The insurance policy did not cover “bodily injury” to any of
the trucking company’s employees arising out of and in the court of their
employment with the trucking company or performing duties related to the
conduct of the trucking company’s business. The policy defined the term “employee”
to include a “leased worker” or a person leased to the trucking company by a
labor leasing firm under an agreement between the trucking company and the
labor leasing firm, but it did not include a “temporary worker,” or a person furnished
to the trucking company to substitute for a permanent employee on leave or to
meet seasonal or short-term workload conditions.
The insurer moved for judgment on the pleadings which
consisted of the complaint, the answer, and the insurance policy.
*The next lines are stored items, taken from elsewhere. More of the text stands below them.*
First-principles data

r2SCAN shifted to the HSE06 gap gives ABW-type LiZnAsO4·H2O a static refractive index n(0) of 1.61, an optical permittivity ε_opt of 2.58, an optical constant n at 589 nm of 1.62, a Δn (long-wavelength limit) of 0.019, a 589 nm birefringence of 0.019 and a reciprocal dispersive power of 52. r2SCAN shifted to the HSE06 gap predicts that TlNpF5 [Immm] has a static refractive index n(0) of 1.49, an optical permittivity ε_opt of 2.23, an optical constant n at 589 nm of 1.51, a Δn (long-wavelength limit) of 0.052, a 589 nm birefringence of 0.055 and a reciprocal dispersive power of 53. r2SCAN shifted to the HSE06 gap predicts that FrCuH4 [C2/m] has a static refractive index n(0) of 1.76, an optical permittivity ε_opt of 3.10, an optical constant n at 589 nm of 1.83, a Δn (long-wavelength limit) of 0.043, a 589 nm birefringence of 0.040 and a reciprocal dispersive power of 12. r2SCAN+U shifted to the HSE06 gap gives Ba2YCrO6 [Fm-3m] a static refractive index n(0) of 2.49, an optical permittivity ε_opt of 6.18, an optical constant n at 589 nm of 1.32, an energy at which direct absorption first reaches 1 per micrometre of 1.85 eV, a computed onset energy in excess of the band gap Eg of 0.00 eV and an energy at which direct absorption first reaches 10 per micrometre of 1.86 eV. r2SCAN+U shifted to the HSE06 gap predicts that K3ZnNi2F9 [P4/mmm] has a static refractive index n(0) of 1.50, an optical permittivity ε_opt of 2.24, an optical constant n at 589 nm of 1.51, a Δn (long-wavelength limit) of 0.001, a 589 nm birefringence of 0.001 and a reciprocal dispersive power of 80. r2SCAN shifted to the HSE06 gap gives Ga4SnO8 [C2/m] a static refractive index n(0) of 1.84, an optical permittivity ε_opt of 3.37, an optical constant n at 589 nm of 1.86, a Δn (long-wavelength limit) of 0.046, a 589 nm birefringence of 0.045 and a reciprocal dispersive power of 42. Experimentally, CdI2 (phase not stated) has a refractive index of 2.7 (at 600 nm), an electronic permittivity of 4.3 (along c, infrared reflectivity) and a size of the birefringence of 0.2 (single crystal, at 650 nm, approximate, uniaxial negative). r2SCAN+rVV10 shifted to the HSE06 gap gives 6H-cadmium iodide [P-3m1] a static refractive index n(0) of 2.23, an optical permittivity ε_opt of 4.97, an optical constant n at 589 nm of 2.34, a Δn (long-wavelength limit) of 0.030, a 589 nm birefringence of 0.032 and a reciprocal dispersive power of 16. r2SCAN shifted to the HSE06 gap gives Rb3Ho(AsO4)2 [P-3m1] a static refractive index n(0) of 1.67, an optical permittivity ε_opt of 2.78, an optical constant n at 589 nm of 1.69, a Δn (long-wavelength limit) of 0.009, a 589 nm birefringence of 0.009 and a reciprocal dispersive power of 56. r2SCAN+rVV10 shifted to the HSE06 gap gives C7H7BrOS [P2_12_12_1] a static refractive index n(0) of 1.77, an optical permittivity ε_opt of 3.14, an optical constant n at 589 nm of 1.82, a Δn (long-wavelength limit) of 0.351, a 589 nm birefringence of 0.394 and a reciprocal dispersive power of 25. r2SCAN shifted to the HSE06 gap gives KNa3FeH6 [R-3m] a static refractive index n(0) of 1.68, an optical permittivity ε_opt of 2.82, an optical constant n at 589 nm of 1.73, a Δn (long-wavelength limit) of 0.007, a 589 nm birefringence of 0.014 and a reciprocal dispersive power of 17. r2SCAN+U shifted to the HSE06 gap gives Cs2KCeF6 [Fm-3m] a static refractive index n(0) of 1.47, an optical permittivity ε_opt of 2.17, an optical constant n at 589 nm of 1.48, a reciprocal dispersive power of 75, an energy at which direct absorption first reaches 1 per micrometre of 5.21 eV and a computed onset energy in excess of the band gap Eg of 1.52 eV. r2SCAN+U shifted to the HSE06 gap predicts that AmMo(PO4)2 [C2/m] has a static refractive index n(0) of 1.83, an optical permittivity ε_opt of 3.33, an optical constant n at 589 nm of 1.97, a Δn (long-wavelength limit) of 0.081, a 589 nm birefringence of 0.422 and an energy at which direct absorption first reaches 1 per micrometre of 2.12 eV.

Simulation summary

Formula	Symmetry	Case	Method	Remark	Result	expt.
In3GaP2As2	Cm	+0.5% uniaxial strain along [010]	PBEsol	-	volume per atom 25.4 Å³ per atom	-
Ga₂HfCo₂	#139	lattice parameters set to Co₂HfSi₂ values	PBEsol	-	mean nearest-neighbor separation 2.350 angstrom; mean bond length between the Ga site and its 5 nearest neighbours 2.235 angstrom	-
SnSrS₃	#160	-	HSE06@PBE	-	calculated minimum direct energy gap 1.016 eV	-
BiTeI	-	sheet	PW91	doubtful	electron affinity 4.21 eV	-
Pb2CdH6	I4/mmm	-	rev-vdW-DF2	-	formation energy from the elements 0.46 eV atom⁻¹	-
ReMoS₄	#12	+2% axial strain in the [001] direction	PBE+D3(BJ)	-	density of states within about 0.4 eV of the Fermi energy 0.411 states/eV per atom; strain energy 2.933 meV atom⁻¹; applied uniaxial stress (σ > 0 for tension) 2.809 GPa	-
fcc In	-	-	r²SCAN	-	density of states within about 0.2 eV of the Fermi energy 0.445 states/eV per atom; stiffness matrix element C11 42.32 GPa; stiffness matrix element C12 42.58 GPa; stiffness matrix element C44 7.45 GPa	-
V2S3Se	-	sheet, +4% biaxial strain in its plane	r²SCAN	doubtful	electron affinity 5.85 eV	-
GeSc₂Se₂Te₂	#44	-	PBE0	-	calculated minimum direct energy gap 1.749 eV	-
OsPSb	#31	-	PBE	-	theoretical density 10.35 g cm⁻³; mean nearest-neighbor separation 2.446 angstrom; a-axis lattice constant 3.101 angstrom; unit cell dimension b 5.597 angstrom; length of lattice vector c 6.339 angstrom; mean bond length between the Sb site and its 4 nearest neighbours 2.678 angstrom	-
LuScAl2O6	Imm2	-	PBEsol	-	volume per atom 9.7 Å³ per atom	-
NaTiNCl	R3m	-	PBE	doubtful: it includes the strain energy of another functional's geometry	formation energy from the elements -1.16 eV atom⁻¹	-
Nb₂Hg	#194	-	MACE-MPA-0 (machine-learned potential)	-	bulk modulus 161 GPa	-
PtRh	#166	-1.6% equibiaxial strain in (0001)	PET-MAD-S 1.6 (machine-learned potential)	-	strain energy 10.14 meV atom⁻¹; average of the two in-plane principal stresses (tension taken as positive) -7.225 GPa	-
thortveitite-type Y₂Si₂O₇	-	-	PBE	-	effective mass of electrons 0.52 m_0	-
Sn₂ZrHfSe₈	-	isolated sheet, lattice parameters set to HfZrSn₂S₈ values	WC	-	E_vac − E_VBM 5.56 eV	-
NbZr2SiO8	I-4	-	SevenNet-0 (machine-learned potential)	-	stiffness matrix element C11 189.4 GPa; stiffness matrix element C12 273.5 GPa; stiffness matrix element C13 118.8 GPa; stiffness matrix element C33 263.4 GPa; stiffness matrix element C44 3.13 GPa	-
L12 Cu₃Pt	-	-	EAM (force field)	without LO-TO splitting	highest optical phonon frequency at Γ 272 cm^-1	-
WHfSi₄	#22	-	MS2	-	density of states within about 0.2 eV of the Fermi energy 0.245 states/eV per atom	-
alpha-GeTe	R3m	-2.4% biaxial strain in the (0001) plane	LDA	doubtful: the gap is so narrow that the bands may be crossed or inverted	calculated minimum direct energy gap 0.373 eV	-
Zr₂Hf₃Si₄N	#160	-	PBEsol	-	density of states within about 0.2 eV of the Fermi energy 0.442 states/eV per atom	-
Bi₂Mg₂Ba	#164	-1.2% axial strain in the [0001] direction	PET-OMat-S (machine-learned potential)	-	strain energy 0.772 meV atom⁻¹; applied uniaxial stress (σ > 0 for tension) -0.575 GPa	-
Ni₅PtFe₂	#123	-	PBE	-	net magnetization 1.19 Bohr magnetons per atom	-
ZnMnSe₂	#156	-0.8% equibiaxial strain in (112̄0)	PBEsol	-	perpendicular strain ε⊥ along the (112̄0) normal 0.904 %	-
ZnMn2Se4	Fd-3m	-1% biaxial strain in the (001) plane	CHGNet 0.3.0 (machine-learned potential)	-	volume per atom 21.8 Å³ per atom	-
Sn3Ge	P-4m2	-	r²SCAN	-	lowest q = 0 optical phonon frequency ν_opt (minus sign if imaginary) 47.20 cm^-1	-
ordered PtGe₀.₅Si₀.₅	#4	-	PBE	-	density of states within about 0.2 eV of the Fermi energy 0.229 states/eV per atom	-
ordered Hf₀.₅Zr₀.₅Se₂	-	isolated sheet, +2.4% in-plane uniaxial strain perpendicular to the shortest lattice vector, other dimensions fixed	MACE-MPA-0+D3(BJ) (machine-learned potential)	-	strain energy 4.776 meV atom⁻¹; uniaxial membrane stress (negative in compression) 1.515 N/m	-
B2 RuTi	-	-2.4% axial strain in the [110] direction	PW91	-	lowest q = 0 optical phonon frequency ν_opt (minus sign if imaginary) 208.0 cm^-1	-
LaYAl2O6	P4/mmm	-	PBEsol	-	volume per atom 10.4 Å³ per atom	-
cubic AlP	-	-	HSE06	-	calculated electronic band gap 2.41 eV	band gap = 2.45 eV (300 K, indirect absorption edge)
Sc₂S₂Se	#164	-	RPBE	doubtful: it includes the strain energy of another functional's geometry	formation energy from the elements -1.43 eV atom⁻¹	-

The district
court granted the insurer’s motion, finding that the insurance policy did not
apply because the driver was an “employee” of the trucking company.
On appeal, the Sixth Circuit was asked to review the issue
of whether the truck driver was actually an “employee” of the trucking company
and, therefore, excluded from coverage under the policy issued by the insurer.
According to the pleadings, at the time of the accident, the
truck driver was transporting magazines from Tennessee to Georgia for the
trucking company in a truck owned by a third party and leased to the trucking
company. However, the pleadings did not answer the central question of whether
the truck driver was an “employee” of the trucking company.
To overcome this issue, the insurer pointed to an
endorsement which amended the policy to require the insured to comply with
Sections 29 and 30 of the Motor Carrier Act of 1980 and its relevant rules and
regulations. The insurer argued that by way of this endorsement, the truck
driver was an “employee” because the Motor Carrier Act of 1980 includes a
broader definition of “employee” that includes any “operator of a commercial
motor vehicle” who “directly affects commercial motor vehicle safety in the
court of employment” and who is not a government employee.
The Sixth Circuit disagreed, holding that the relevant
language of the endorsement did not incorporate the Motor Carrier Act’s
definition of “employee” into the policy. Rather, the endorsement, instead,
acted as a form of extra insurance for the policy. Therefore, if the policy covered
less than the Act required, the endorsement amended the policy to comply with
the Act. However, here, the policy covered more than the Act required. This is
because the policy used a narrower definition of employee than the Act permits.
Therefore, the policy covered more people, or in other words, excluded fewer
people from coverage. Accordingly, the Sixth Circuit reversed the judgment of the
district court and remanded it for further proceedings.